**Task objective**
Some lines of these records may hold the word "diffraction"; state how many, using only the number.

*** Task input Section Begins ***

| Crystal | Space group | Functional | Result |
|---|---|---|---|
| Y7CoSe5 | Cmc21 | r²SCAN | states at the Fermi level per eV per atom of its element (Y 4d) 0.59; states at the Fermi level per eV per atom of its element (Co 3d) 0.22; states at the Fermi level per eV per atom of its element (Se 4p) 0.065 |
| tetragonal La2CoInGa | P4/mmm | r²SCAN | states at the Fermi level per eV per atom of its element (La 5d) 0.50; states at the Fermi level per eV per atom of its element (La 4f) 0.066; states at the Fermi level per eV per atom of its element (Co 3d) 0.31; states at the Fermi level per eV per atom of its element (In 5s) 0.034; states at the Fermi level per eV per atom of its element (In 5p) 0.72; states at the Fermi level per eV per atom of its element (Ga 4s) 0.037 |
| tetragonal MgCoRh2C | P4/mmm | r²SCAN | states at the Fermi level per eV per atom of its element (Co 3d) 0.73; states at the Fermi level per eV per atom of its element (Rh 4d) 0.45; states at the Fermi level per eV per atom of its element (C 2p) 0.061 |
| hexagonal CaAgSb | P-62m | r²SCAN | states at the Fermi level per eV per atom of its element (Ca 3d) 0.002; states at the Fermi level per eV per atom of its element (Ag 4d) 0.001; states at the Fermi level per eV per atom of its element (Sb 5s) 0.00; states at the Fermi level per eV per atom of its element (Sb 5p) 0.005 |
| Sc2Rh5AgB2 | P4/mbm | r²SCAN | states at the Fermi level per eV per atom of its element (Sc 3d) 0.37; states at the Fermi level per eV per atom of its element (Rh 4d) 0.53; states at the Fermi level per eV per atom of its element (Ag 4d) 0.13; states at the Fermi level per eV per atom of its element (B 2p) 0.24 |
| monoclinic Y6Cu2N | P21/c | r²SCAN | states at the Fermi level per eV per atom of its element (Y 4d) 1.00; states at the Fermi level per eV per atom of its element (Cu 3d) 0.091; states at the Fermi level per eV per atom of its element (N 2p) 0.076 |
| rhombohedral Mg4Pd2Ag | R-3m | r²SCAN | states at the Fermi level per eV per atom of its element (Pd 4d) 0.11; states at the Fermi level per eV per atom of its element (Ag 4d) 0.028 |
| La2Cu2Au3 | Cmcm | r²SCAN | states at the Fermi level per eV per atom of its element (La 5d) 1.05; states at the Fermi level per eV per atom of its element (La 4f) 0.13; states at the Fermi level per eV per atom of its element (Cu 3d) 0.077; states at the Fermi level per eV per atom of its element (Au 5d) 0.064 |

*** Task input Section Ends ***
*** Task input Section Begins ***

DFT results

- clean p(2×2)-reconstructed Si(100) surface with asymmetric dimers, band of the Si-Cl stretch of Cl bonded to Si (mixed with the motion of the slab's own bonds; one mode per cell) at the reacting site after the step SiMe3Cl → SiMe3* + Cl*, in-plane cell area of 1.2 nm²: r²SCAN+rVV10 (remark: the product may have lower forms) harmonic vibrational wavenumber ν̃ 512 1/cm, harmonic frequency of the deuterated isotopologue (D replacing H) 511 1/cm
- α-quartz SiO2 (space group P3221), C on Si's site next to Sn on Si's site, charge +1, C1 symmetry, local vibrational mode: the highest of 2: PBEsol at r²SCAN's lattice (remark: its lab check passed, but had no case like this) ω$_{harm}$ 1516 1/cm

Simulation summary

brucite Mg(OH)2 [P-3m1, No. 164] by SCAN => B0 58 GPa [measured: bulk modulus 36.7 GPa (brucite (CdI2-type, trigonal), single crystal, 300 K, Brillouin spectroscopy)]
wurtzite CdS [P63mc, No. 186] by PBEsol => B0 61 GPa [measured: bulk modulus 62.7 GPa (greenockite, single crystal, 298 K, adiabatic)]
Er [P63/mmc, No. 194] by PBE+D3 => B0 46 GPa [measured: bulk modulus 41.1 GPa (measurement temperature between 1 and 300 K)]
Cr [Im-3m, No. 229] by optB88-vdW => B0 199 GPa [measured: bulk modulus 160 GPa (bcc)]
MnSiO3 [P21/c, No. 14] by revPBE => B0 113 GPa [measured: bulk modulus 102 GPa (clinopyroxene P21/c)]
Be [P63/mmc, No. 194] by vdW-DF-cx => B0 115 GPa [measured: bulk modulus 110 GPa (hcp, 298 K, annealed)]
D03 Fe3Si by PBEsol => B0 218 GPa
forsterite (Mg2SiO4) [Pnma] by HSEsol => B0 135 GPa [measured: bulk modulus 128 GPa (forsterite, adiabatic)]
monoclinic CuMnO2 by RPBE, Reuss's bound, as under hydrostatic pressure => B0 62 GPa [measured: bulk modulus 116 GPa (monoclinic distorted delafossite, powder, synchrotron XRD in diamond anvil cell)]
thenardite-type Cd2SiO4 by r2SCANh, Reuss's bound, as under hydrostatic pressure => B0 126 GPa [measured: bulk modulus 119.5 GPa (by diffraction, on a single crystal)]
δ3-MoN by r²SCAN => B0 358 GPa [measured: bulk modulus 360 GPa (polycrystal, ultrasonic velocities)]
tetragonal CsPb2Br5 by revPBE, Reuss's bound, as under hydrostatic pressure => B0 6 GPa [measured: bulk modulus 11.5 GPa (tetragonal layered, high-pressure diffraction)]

*** Task input Section Ends ***

**Answer**
2